A large benefit of playing a left-hander in the field is gaining his left-handed bat in the batting order—nearly all left-handed throwers possess the valuable trait of batting left-handed. Lefties can play four positions in the field: all of the outfield positions and first base. All of these positions, except for center field, are considered to be easier to play than the infield positions reserved for right-handers. This gives a team three positions to stash even a defensively poor left-hander in the NL, with the DH as a fourth option in the AL. Unless a manager has an overabundance of left-handers on his team, it’s very unlikely that he will need the catcher’s spot to get a left-handed bat in the lineup, especially considering the fact that many right-handed fielders possess the ability to bat left-handed. For all non-catching fielding positions played from 1998 to 2004, left-handed throwers have manned those seven positions 24 percent of the time. This means that it’s the average baseball manager’s job to find a place for about two players (24 percent times 7 equals approximately 1.7 positions) to play among the seven positions in the field. Even after allotting three of those positions to right-handers only, the manager still has four slots to play lefties in the field without having to squeeze one into the catcher position.

An outfielder has to be able to run and a catcher must have a good throwing arm, while first base requires the least amount of fielding ability on the diamond. The only real reason a manager would be tempted to put a lefty behind the plate is if he had a not-so-agile lefty with an excellent throwing arm and first base reserved for another player. This is a situation that very few teams face. There may be situations in the career of a left-handed player that would make his playing catcher a worthwhile move for the team to do at the moment. For example, a team has an up-and-coming lefty with a good bat, but he can’t run well enough to play outfield and is blocked by an injury-prone All-Star at first base. If he’s got a gun for an arm, you might consider putting him behind the plate just to get his bat in the lineup. However, the investment in training a lefty to catch probably isn’t worth the effort. Catcher is not an easy position to play, and it takes a toll on the bodies of the men who play the position. Why train a left-hander to catch when the odds are that he won’t have the role for long? The long-run returns to the player’s effort would be higher in working on other areas of his game, and the team would rather have its catching instructors working with long-run catching prospects. It’s just cheaper for the team to trade the player to a team without a logjam of players at first base, the traditional home for not-so-agile lefties.
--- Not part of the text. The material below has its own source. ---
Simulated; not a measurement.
{"formula": "NaCr5S8", "space_group": "Cm", "property": "magnetic ground state among collinear orders", "method": {"name": "r²SCAN", "program": "dft", "known_error": "On insulators without a U in our tests, it told rightly whether a magnet has a net moment or is an antiferromagnet in 124 of 135, missed measured ordered moments by 0.4 μB on average, and gave an order to 9 of 22 that really have none. Its competing phases and elements may have used any of our builds. Put on one zero, their energies agreed within 0.13 meV per atom in nine of ten, but about one magnetic run in fifty ended in another state."}, "notes": ["The moments are spins alone, and a site's is that within a sphere whose radius is about 0.4 of its atom's shortest bond.", "A label such as Cr3 counts that element's sites, in the structure's order."], "caution": "Some of these results are doubtful; see the notes after them.", "values": {"magnetic_order": "ferrimagnetic", "kind_of_order_is_decided_in_this_method": false, "net_moment_μB_per_formula_unit": 3.0, "magnetisation_T": 0.14, "site_moments_μB": {"Cr3": 2.65, "Cr5": 2.72, "Cr1": -2.65, "Cr4": -2.61, "Cr2": 2.61, "S8": -0.04, "S3": 0.03, "S5": 0.04, "S4": -0.09}, "list_of_orders": [{"order": "spins opposed in all of the Cr–Cr pairs at 3.06 Å, none at 3.35 Å, none at 3.41 Å, all at 4.34 Å and all at 4.64 Å", "energy_meV_per_magnetic_atom": -0.9}, {"order": "parallel spins", "energy_meV_per_magnetic_atom": 0}, {"order": "the ground state's order (spins opposed in all of the Cr–Cr pairs at 3.06 Å, all at 3.35 Å, half at 3.41 Å, half at 4.34 Å and all at 4.64 Å)", "energy_meV_per_magnetic_atom": 0.5}, {"order": "spins opposed in half of the Cr–Cr pairs at 3.06 Å, none at 3.35 Å, half at 3.41 Å, none at 4.34 Å and half at 4.64 Å", "energy_meV_per_magnetic_atom": 1.0}]}, "structure": {"cell": {"a": 17.991, "b": 3.474, "c": 8.497, "beta": 106.5}, "sites": [["Na", "2a", 0, 0, 0], ["Cr", "2a", 0.1275, 0, 0.4821], ["Cr", "2a", 0.1778, 0, 0.8485], ["Cr", "2a", 0.4733, 0, 0.5087], ["Cr", "2a", 0.766, 0, 0.1748], ["Cr", "2a", 0.815, 0, 0.5418], ["S", "2a", 0.0485, 0, 0.6628], ["S", "2a", 0.2334, 0, 0.357], ["S", "2a", 0.3034, 0, 0.0262], ["S", "2a", 0.3922, 0, 0.6946], ["S", "2a", 0.5531, 0, 0.3221], ["S", "2a", 0.6394, 0, 0.9976], ["S", "2a", 0.7094, 0, 0.6683], ["S", "2a", 0.8943, 0, 0.3628]], "relaxed_in": "r²SCAN", "starting_structure": "a calculated one, made by putting other elements into a structure from the Materials Project or the Crystallography Open Database and relaxing it with the learned potential PET-OMat"}, "ground_state": {"method": "r²SCAN", "program": "dft", "energy_above_hull_meV_per_atom": 13}, "notes_on_the_results": {"notes": ["By their coarse meshes of k-points, the list's energies can be several meV off.", "The crystal's relaxation moved far from the starting structure.", "The crystal's relaxation began in space group C2/m with 14 atoms in the primitive cell, and didn't keep that symmetry.", "The magnetic order is undecided, since the lowest states are too close to rank with confidence. One of them has opposed spins and no net moment, and the values are for another. Spins are opposed in all of the Cr1–Cr2 pairs at 2.99 Å and in all of the Cr4–Cr5 pairs at 2.99 Å.", "This is the lowest state found from 33 collinear starts. The list's distances and energies, per Cr, are from rougher runs with fewer k-points, on the structure relaxed from parallel spins. With the two compared states relaxed and with the full k-points, this state lies 17.1 meV per Cr below parallel spins. The order that is lowest in the list has no final run to set against this one, so the pattern of the opposed spins is in doubt. In the rougher runs, an opposed order at +0.5 meV per Cr has a gap in r²SCAN that is 0.34 eV wider than parallel spins'. The list leaves out further states, from +1.6 up.", "This order ends lower than in the list, after a relaxation that strains the crystal by up to 1.3% and shifts atoms by up to 0.51 Å.", "Without a U, the gap in r²SCAN of a compound with moments on an open d shell can be several times too narrow."]}}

We could conclude that the main reason that there are no left-handed catchers is that there simply isn’t a need to use that position to get a left-hander playing time. Even though the advantage of being right-handed at catcher may only be slight, there seems to be no real cost to keeping left-handers out of the role. Using only right-handed catchers is like locking your car door in a small town with no crime. The chances that someone will break into your car are tiny, but the cost of protecting yourself against the small likelihood of the negative consequences is so low (pressing the lock button) that it’s still worth locking the door. Similarly, in those rare instances where the advantage of having a right-handed catcher is the difference between winning and losing a game—runner on second base in the ninth inning of a one-run ball game—you’ll be glad you have one.